First pricing implementation (#27)

* first implementation of elasticity demand computation * chor: fixing test :( * feature: rudemantary defintition of pricing pipeline * chor: fixing cross product missing data * add warning * feature: e2e pricing pipeline with inference
2026-05-31 08:33:36 +00:00 · 2025-11-27 18:25:27 +01:00
parent 8b76d24ade
commit c432c45343
8 changed files with 829 additions and 39 deletions
--- a/experiments/procesing/demand.py
+++ b/experiments/procesing/demand.py
@@ -2,14 +2,81 @@ from sklearn.base import BaseEstimator, TransformerMixin
 import numpy as np
 import pandas as pd
 from supabase import create_client, Client
-import pandas as pd
+from typing import Optional, Literal
 import os
+import logging
+log = logging.getLogger(__name__)

-SUPABASE_URL = os.getenv("NEXT_PUBLIC_SUPABASE_URL")
-SUPABASE_KEY = os.getenv("NEXT_PUBLIC_SUPABASE_ANON_KEY")
+SUPABASE_URL = os.getenv("NEXT_PUBLIC_SUPABASE_URL", "")
+SUPABASE_KEY = os.getenv("NEXT_PUBLIC_SUPABASE_ANON_KEY", "")

 supabase: Client = create_client(SUPABASE_URL, SUPABASE_KEY)

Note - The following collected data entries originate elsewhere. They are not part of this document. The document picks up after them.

{"formula": "Al6As3SbP2", "sg": "Cm", "xc": "DFT (PBE)", "remark": "doubtful: it includes the strain energy of another functional's geometry", "formation energy referenced to the R3m phases of Al2AsSb and Al2AsP [meV atom⁻¹]": 1.718}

Formula & Symmetry & experiment & Functional & Calculated energy gap [eV] \\
\hline
strontium tin oxide SrSn3O4 & P-62c & - & DD-r2SCANH with spin-orbit coupling & 2.84 \\
AgNbO3 (silver niobium oxide) & Cmcm & AgNbO3 (Pbcm): band gap = 2.8 eV (polycrystal, UV-vis absorption) & hybrid DFT (HSE06) & 2.42 \\
Ga2MoO6 & P42/mnm & - & DD-r2SCANH with spin-orbit coupling & 2.34 \\
Ag4TeSe2 & P1 & - & hybrid DFT (HSE06) & 0.77 \\
trechmannite (AgAsS2) & - & AgAsS2 (phase not stated): band gap = 2.11 eV (295 K, indirect, polarization parallel to crystal axis, indirect absorption edge) & DD-RSH-CAM with spin-orbit coupling & 2.35 \\
yttrium bismuth sulfide Y3BiS6 & P21 & - & DD-r2SCANH with spin-orbit coupling & 2.31 \\
NiSn3Ge8Te12 & P1 & - & hybrid DFT (HSE06) & 0.00 \\
FeCoSn4 intermetallic & I422 & - & DFT (r2SCAN) & 0.00 \\
Li2GeS3 (lithium metathiogermanate) & P61 & - & DD-RSH-CAM with spin-orbit coupling & 4.09 \\
lithium copper aluminum oxide Li4CuAl3O8 & R-3m & - & DFT (r2SCAN) & 1.10 \\
CsVOF4 (cesium oxotetrafluorovanadate(V)) & Pnma & - & DFT (r2SCAN) & 3.72 \\
potassium vanadium oxide K3V3O8 & P-3m1 & - & hybrid DFT (HSE06) & 2.74 \\
lead zinc telluride Pb15ZnTe16 & Im-3m & - & HSEsol & 0.63 \\
K2MoO4 (potassium molybdate(VI)) & C2/m & - & hybrid DFT (HSE06) & 6.02 \\
silver manganese fluoride AgMnF4 & P21/c & - & hybrid DFT (HSE06) & 3.01 \\
Fe3NiAs4 & Pm & - & r2SCAN+rVV10 & 0.00 \\
yttrium indium selenide Y2InSe & P63/mmc & - & r2SCAN+rVV10 & 0.00 \\
zinc beryllium oxide ZnBeO2 & I-42d & - & r2SCAN+rVV10 & 3.33 \\
Li5ICl4 & R-3m & - & hybrid DFT (HSE06) & 4.23 \\
La2Sn2O7 (lanthanum stannate) & P21/c & La2Sn2O7 (cubic, Fd-3m): optical gap = 3.93 eV (hydrothermal powder, 13 nm crystallites, from absorption edge, UV-vis diffuse reflectance) & r2SCAN+rVV10 & 2.56 \\
Mg4HfN4 & P-1 & - & hybrid DFT (HSE06) & 2.34 \\
sodium lanthanum titanium oxide NaLaTiO4 & P4/nmm & - & hybrid DFT (HSE06) & 4.25 \\
barium copper hafnium selenide Ba2Cu2HfSe5 & C2/m & - & r2SCANh & 0.83 \\
Gd12Al20O47S & P1 & - & hybrid DFT (HSE06) & 4.80 \\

Computed values

1. HfS4Zr in No. 164, +4.5% biaxial strain in the (0001) plane, other dimensions held: SevenNet-l3i5+D3(BJ) (machine-learned potential) E_strained − E_unstrained 41.68 meV/atom, mean in-plane normal stress in the tension-positive convention 6.203 GPa
2. F5KNaV in No. 63: PBE+U calculated band gap on the k-point mesh, which may exceed the true gap (0 if below 0.1 eV) 2.57 eV
3. Bi2S3 in R-3m, -0.75% biaxial strain in the (0001) plane: rev-vdW-DF2 lowest zone-center optical phonon frequency (negative if imaginary) 42.48 cm^-1
4. Al3As2P in No. 156: MACE-MPA-0 (machine-learned potential) lowest zone-center optical phonon frequency (negative if imaginary) 73.97 cm^-1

Simulation summary

InGaZnO<sub>4</sub> (P2/m, #10), interstitial F atom complexed with O-site F, Ga and Zn ordered in rows, charge +2, spin 1, on the O site with 2 Ga and 2 Zn at a mean 1.99 Å, about C1 symmetry, nucleus: Ga with 5 O at 1.87 to 2.07 Å, 1.94 Å from the atom with the most spin by r²SCAN on HSE06 geometries (remark: the defect's images may have set the spin's place) => quadrupole coupling eQVzz/h of ⁶⁹Ga 16.3 MHz, net spin on the atom (in its Voronoi cell) -0.008 electrons
wurtzite GaN (P63mc), interstitial H next to interstitial N, charge +1, spin 1/2, about C1 symmetry, nucleus: Ga with 4 N at 1.91 to 1.92 Å, 1.91 Å from the atom with the most spin by DD-PBE0 on HSE06 geometries => quadrupole coupling eQVzz/h of ⁶⁹Ga 21.5 MHz, net spin on the atom (in its Voronoi cell) -0.003 electrons
β-Ga2O3 (C2/m), P on O's site, charge 0, spin 1/2, on the O site with 3 Ga at a mean 1.91 Å, about Cs symmetry, nucleus: Ga with 5 O at 1.95 to 2.18 Å and 1 P at 2.27 Å, 2.27 Å from the atom with the most spin, mean of 2 alike by PBEsol on HSE06 geometries (remark: this charge is never the stable one) => quadrupole coupling eQVzz/h of ⁶⁹Ga -29.1 MHz, net spin on the atom (in its Voronoi cell) 0.018 electrons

When monoclinic Mn6Al2GaB6 (manganese aluminum gallium boride) (C2/m) is calculated with r2SCAN (remark: doubtful: it includes the strain energy of another functional's geometry), the energy of mixing from Mn2AlB2 and Mn2GaB2 in the Cmmm structure is 2.065 meV/atom.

DFT results

NbNi4Ga [C2/m], +1% biaxial strain in the (010) plane
functional: SevenNet-0 (machine-learned potential)
lowest zone-center optical phonon frequency (negative if imaginary): 90.91 cm-1

AlInP₂ [P4̄m2, no. 115]
functional: HISS+SOC
computed smallest valence-to-conduction band gap at the same k-point: 2.400 eV
experimental value: Al0.5In0.5P (alloy, F-43m): smallest direct gap 2.61 eV (film, 6e+17 carriers per cm³, p-type cladding layer in laser structure, photoreflectance)

LuPd₂Sb₂Zr [P3̄m1, no. 164]
functional: r²SCAN
volume: 20.7 Å3/atom

Hg₃MgS₂Se₂ [R3̄m, no. 166]
functional: r²SCAN+SOC
remark: doubtful: it includes the strain energy of another functional's geometry
formation energy: -0.46 eV per atom

BiSeBr [P63mc], +0.75% biaxial strain in the (0001) plane
functional: LDA
volume: 29.8 Å3/atom

Ti3Nb3Si4 [Amm2]
functional: PET-OMAD-S (machine-learned potential)
lowest zone-center optical phonon frequency (negative if imaginary): 126.7 cm-1

Cd₄MgO₆Zn [Pm, no. 6]
functional: GGA-PBEsol
bulk modulus: 89 GPa

O₈Pd₃ [R3̄, no. 148], constrained to the Ni₃O₈ lattice
functional: r²SCAN
remark: without LO-TO splitting
highest-frequency Γ mode without LO–TO splitting: 889 cm-1

Be2Zn3SSe4 [R3m]
functional: HSE06
volume: 20.1 Å3/atom

VW [Amm2]
functional: LAK
remark: doubtful
DOS within ~0.2 eV of E_F: 0.953 states/eV per atom

BeTe [F4̄3m, no. 216]
functional: HSE06
remark: doubtful: it includes the strain energy of another functional's geometry
energy difference ΔE with respect to the wurtzite phase: -6.18 meV per atom

As₃BGa₂ [P3m1, no. 156]
functional: LDA (VWN)
remark: doubtful: the gap is so narrow that the bands may be crossed or inverted
computed band gap E_g: 0.11 eV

{"formula": "Ag5IO6", "sg": "R-3c", "xc": "r²SCAN", "unsigned quadrupole coupling constant (QCC) of O [MHz]": 8.28, "O NQR frequency ν_NQR (highest line) [MHz]": 2.40}
{"formula": "CaCu2Zn4", "sg": "I4/mmm, #139", "xc": "r²SCAN", "unsigned quadrupole coupling constant (QCC) of Cu [MHz]": 12.4, "Cu NQR frequency ν_NQR (highest line) [MHz]": 6.19, "Vzz(Zn) [×10²¹ V/m²]": 2.34, "EFG asymmetry parameter η at the Zn site": 0.80, "unsigned quadrupole coupling constant (QCC) of Zn [MHz]": 6.90, "Zn NQR frequency ν_NQR (highest line) [MHz]": 1.89}
{"formula": "Cs2CaCu2Cl6", "sg": "C2/m, #12", "xc": "r²SCAN+rVV10", "unsigned quadrupole coupling constant (QCC) of Ca [MHz]": 0.479, "Ca NQR frequency ν_NQR (highest line) [MHz]": 0.097, "Vzz(Cu) [×10²¹ V/m²]": 12.3, "EFG asymmetry parameter η at the Cu site": 0.01, "unsigned quadrupole coupling constant (QCC) of Cu [MHz]": 65.2, "Cu NQR frequency ν_NQR (highest line) [MHz]": 32.6}
{"formula": "Nb14VGa", "sg": "P4/mmm", "xc": "r²SCAN", "unsigned quadrupole coupling constant (QCC) of Ga [MHz]": 1.31, "Ga NQR frequency ν_NQR (highest line) [MHz]": 0.654}
{"formula": "LaAu3Bi", "sg": "Cmcm", "xc": "r²SCAN", "unsigned quadrupole coupling constant (QCC) of Bi [MHz]": 257, "Bi NQR frequency ν_NQR (highest line) [MHz]": 40.3}
{"formula": "CdIn2GeN4", "sg": "I-42m, #121", "xc": "r²SCAN", "unsigned quadrupole coupling constant (QCC) of N [MHz]": 1.17, "N NQR frequency ν_NQR (highest line) [MHz]": 1.12}
{"formula": "BaSrVS4", "sg": "P21/m, #11", "xc": "r²SCAN+rVV10", "unsigned quadrupole coupling constant (QCC) of Sr [MHz]": 24.4, "Sr NQR frequency ν_NQR (highest line) [MHz]": 3.75, "Vzz(V) [×10²¹ V/m²]": -6.04, "EFG asymmetry parameter η at the V site": 0.18, "unsigned quadrupole coupling constant (QCC) of V [MHz]": 7.59, "V NQR frequency ν_NQR (highest line) [MHz]": 1.62}
{"formula": "CsCoF6", "sg": "C2/m, #12", "xc": "r²SCAN+U", "unsigned quadrupole coupling constant (QCC) of Co [MHz]": 190, "Co NQR frequency ν_NQR (highest line) [MHz]": 40.8}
Computed values

When interstitial C at the asymmetric 52.2° grain boundary (3 -4 0)/(2 -11 10) (Σ75) in CsCl-type NiAl (site ranked 3 of 108 from the most stable by a learned potential, 0.81 solute atoms per nm²) is calculated with r2SCAN (remark: not checked against measurements; may depend on the cell's size), the ΔE_seg relative to the lowest-energy bulk site in NiAl (negative values favor segregation) is -1.94 eV.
{"formula": "SnCl₄ bound to hydroxylated monoclinic HfO₂(1̄11), areal OH densities: terminal 2.3/nm², bridging 2.3/nm²", "case": "not dissociated, surface concentration 0.76E14 cm-2", "xc": "r2SCAN+rVV10", "remark": "a bond of the surface opens", "shortest Cl-Hf bond length between adsorbate and surface [Å]": 2.64, "shortest Sn-O bond length between adsorbate and surface [Å]": 1.99, "largest adsorption-induced change in Sn-Cl bond length [Å]": 0.279}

Ca₂CrNbO₆ (space group I4/m) by r2SCAN+U -> mean combined spin moment of each Cr atom and the polarization it induces 3 Bohr magnetons
Ca₂RhPt₃Al₄ (space group P4̄m2) by r²SCAN -> calculated E_g^SOC 0.00 eV
Ti₃Pd₂In₃ (space group Immm) by r²SCAN -> Ti-3d N(E_F) per eV per Ti atom 0.75, Pd-4d N(E_F) per eV per Pd atom 0.32, In-5s N(E_F) per eV per In atom 0.009, In-5p N(E_F) per eV per In atom 0.18
Sr₃Pt₈Au (space group R3m) by r²SCAN -> Sr-4d N(E_F) per eV per Sr atom 0.32, Pt-5d N(E_F) per eV per Pt atom 0.62, Au-5d N(E_F) per eV per Au atom 0.066
Cs₂PtBr₂Cl₂ (space group Pmm2) by r2SCAN+rVV10 -> conduction-band density-of-states effective mass 1.7 m_0, effective density of states for electrons at room temperature 5.4e+19 cm⁻³, ΔE to next CB 2.82 eV, hole effective mass 13 m_0, hole DOS effective mass 13 m_0, effective density of states in the valence band at room temperature 1.1e+21 cm⁻³
BiCuTeO6 (space group P2/c) by r²SCAN -> ρ 6.59 g/cc
HfTeS (space group C2/m) by r2SCAN+rVV10 -> CIE 1976 lightness 67, a* value -2, b* value 10, C* 10
Rb₇GdFe₆O₂(PO₄)₈ (space group P1̄) by r2SCAN+U -> E above hull 0.0 meV/atom, ρ 3.77 g/cc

First-principles data

formula & method & optical emission energy [eV] \\
\hline
{Ca9Lu3}[Al8](Si9Al3)O48:Ce & ΔSCF with PBEsol & 2.521 \\
{Y9Ca3}[Hf4Mg4](Al9Si3)O48:Ce & ΔSCF with PBEsol & 2.423 \\
(Ca$_{11}$Y$_{1}$)(Al$_{8}$)(Si$_{11}$Al$_{1}$)O$_{48}$:Ce garnet & ΔSCF with PBEsol & 2.547 \\
(Lu$_{6}$Ca$_{4}$Y$_{2}$)(Al$_{4}$Hf$_{4}$)(Al$_{12}$)O$_{48}$:Ce garnet & ΔSCF with PBEsol & 2.630 \\
(Ca$_{8}$Lu$_{4}$)(Hf$_{8}$)(Al$_{12}$)O$_{48}$:Ce garnet & ΔSCF with PBEsol & 2.862 \\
Calculated properties

ωB97M-V/SMD//B3LYP-D4 with no outer waters gives aqueous [Bi(C2O4)(H2O)6]⁺ (square antiprismatic, singlet, ligand bound by 2 carboxyl O; ligand, in any protonation state: oxalate) an intrinsic atomic orbital charge on Bi of 1.81 e, an intrinsic atomic orbital charge on the oxalate ligand of -1.52 e, a mean intrinsic atomic orbital charge per water ligand of 0.12 e and an intrinsic atomic orbital charge on the most positive H of 0.433 e.

ωB97M-V/SMD//B3LYP-D4 with no outer waters predicts that [BiF3(H2O)2](aq) (distorted square pyramidal, singlet) has an intrinsic atomic orbital charge on Bi of 1.90 e, a mean intrinsic atomic orbital charge per F ligand of -0.70 e, a mean intrinsic atomic orbital charge per water ligand of 0.10 e and an intrinsic atomic orbital charge on the most positive H of 0.427 e.

ωB97M-V/SMD//B3LYP-D4 with no outer waters gives aqueous [BiF2(OH)(H2O)2] (distorted square pyramidal, singlet) an intrinsic atomic orbital charge on Bi of 1.82 e, a mean intrinsic atomic orbital charge per F ligand of -0.72 e, an intrinsic atomic orbital charge on the hydroxide ligand of -0.57 e, a mean intrinsic atomic orbital charge per water ligand of 0.09 e and an intrinsic atomic orbital charge on the most positive H of 0.427 e.

ωB97M-V/SMD//B3LYP-D4 with no outer waters predicts that [Bi(C5H7O2)(H2O)6]2+ in water (square antiprismatic, singlet, ligand bound by 2 carbonyl O; ligand, in any protonation state: acetylacetonate) has an intrinsic atomic orbital charge on Bi of 1.80 e, an intrinsic atomic orbital charge on the acetylacetonate ligand of -0.49 e, a mean intrinsic atomic orbital charge per water ligand of 0.11 e and an intrinsic atomic orbital charge on the most positive H of 0.433 e.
Calculated properties

DFT (r2SCAN) gives ordered SnSe0.75S0.25 (space group Pm-3m, No. 221) (remark: doubtful: it includes the strain energy of another functional's geometry) an energy of mixing from SnSe and SnS in the Fm-3m structure of 9.865 meV/atom.
revPBE gives ordered SnSe0.5S0.5 (space group P4/mmm, No. 123) (remark: doubtful: the cell and its end members may not have kept one structure) an energy of mixing from SnSe and SnS in the Fm-3m structure of 16.27 meV/atom.
hybrid DFT (HSE06) predicts that ordered SnSe0.25S0.75 (space group Pm-3m, No. 221) (remark: doubtful: it includes the strain energy of another functional's geometry) has an energy of mixing from SnSe and SnS in the Fm-3m structure of 10.95 meV/atom.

Computed values

crystal & space group & system & method & electronic density of states near the Fermi level (within about 0.2 eV) [states/eV per atom] \\
\hline
Au$_{2}$BaBiSb(100) surface & P4/nmm & 4.9-Å-thick slab & SOGGA & 0.293 \\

DFT results

Sc2IrCrO8 (space group Cmmm) by PBEsol => density of states within about 0.4 eV of the Fermi energy 0.459 states/eV per atom, electron spin polarization in an energy window around E_F 19.95 %, maximum spin magnetic moment on a single atom 1.369 μB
{"formula": "zinc-blende GaAs", "case": "vacancy–H defect pair (V_As–Hᵢ), charge +1, spin 1/2, about Cs symmetry, nucleus: As with 4 Ga at 2.44 to 2.48 Å, 2.48 Å from the atom with the most spin, mean of 2 alike", "xc": "PBEsol on HSE06 geometries", "remark": "this charge is never the stable one", "quadrupole coupling eQVzz/h of ⁷⁵As [MHz]": 26.8, "net spin on the atom (in its Voronoi cell) [electrons]": 0.033}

PbCl2 (space group P2_1/m, no. 11), +1.5% biaxial strain in the (100) plane, other dimensions held / HSE (remark: doubtful: the k-points may have missed a band edge, or a crossing of bands) / calculated direct band gap 4.715 eV; vs lab value: unstrained PbCl2 (orthorhombic, Pnma): band gap = 4.86 eV (5 K, from n=1 and n=2 excitons, assumed hydrogenic, exciton series)
LiFeSeS (space group I2_12_12_1, no. 24) / HSE (remark: not the ground state; doubtful) / volume 19.4 A^3/atom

+class ChunkInteractionsIntoSteps(BaseEstimator, TransformerMixin):
+    """
+    Split interaction data into time windows for temporal analysis.
+    Returns a list of dataframes, one per time window.
+    """
+    def __init__(self,
+                 window_size:str='1h',
+                 ts_col:str='ts',
+                 return_metadata:bool=True):
+        """
+        Args:
+            window_size: pandas freq string ('1h', '30T', '1D', etc)
+            ts_col: timestamp column name
+            return_metadata: if True, return dict with metadata per chunk
+        """
+        self.window_size = window_size
+        self.ts_col = ts_col
+        self.return_metadata = return_metadata
+
+    def fit(self, X):
+        return self
+
+    def transform(self, interactions: pd.DataFrame):
+        """
+        Returns:
+            if return_metadata=False: list of dataframes, one per window
+            if return_metadata=True: list of dicts with keys:
+                - 'data': dataframe for this window
+                - 'window_start': start timestamp
+                - 'window_end': end timestamp
+                - 'window_idx': integer index
+        """
+        if interactions.empty:
+            return []
+
+        df = interactions.copy()
+
+        # ensure timestamp is datetime
+        if not pd.api.types.is_datetime64_any_dtype(df[self.ts_col]):
+            df[self.ts_col] = pd.to_datetime(df[self.ts_col])
+
+        # sort by time
+        df = df.sort_values(self.ts_col)
+
+        # assign window
+        df['_window'] = df[self.ts_col].dt.floor(self.window_size)
+
+        # group by window
+        chunks = []
+        for idx, (window_start, group) in enumerate(df.groupby('_window')):
+            chunk_data = group.drop(columns=['_window'])
+
+            if self.return_metadata:
+                chunks.append({
+                    'data': chunk_data,
+                    'window_start': window_start,
+                    'window_end': window_start + pd.Timedelta(self.window_size),
+                    'window_idx': idx
+                })
+            else:
+                chunks.append(chunk_data)
+
+        return chunks
+
+
 class DemandEstimator(BaseEstimator, TransformerMixin):
    def __init__(self,
                 store_mode:str='hotel',
@@ -28,12 +95,25 @@ class DemandEstimator(BaseEstimator, TransformerMixin):
            interactions = interactions[interactions['sessionId'] == self.session_filter]
        if self.experiment_filter:
            interactions = interactions[interactions['experimentId'] == self.experiment_filter]
+
        products=supabase.table(f'{self.store}_products').select("id, room_type, date_index, metadata, availability").execute()
        products = pd.DataFrame(products.data)
        unique_products = products['id'].unique()
+        log.info(f"Demand estimator found {len(unique_products)} in data")
+
+        # filter out rows without productId
+        interactions_with_products = interactions.dropna(subset=['productId'])
+
+        if interactions_with_products.empty:
+            # no interactions with products, return all zeros
+            return pd.DataFrame({
+                'productId': unique_products,
+                'demand_score': 0
+            })
+
        # TODO: improve demand score calculation rather than just counting interactions (use weights..)
        # while maintaining simplicity of a simple cross tab approach
-        product_demand = pd.crosstab(interactions['productId'], "no_of_interactions")
+        product_demand = pd.crosstab(interactions_with_products['productId'], "no_of_interactions")
        product_demand = product_demand.reindex(unique_products, fill_value=0).reset_index()
        product_demand.columns = ['productId', 'demand_score']
        return product_demand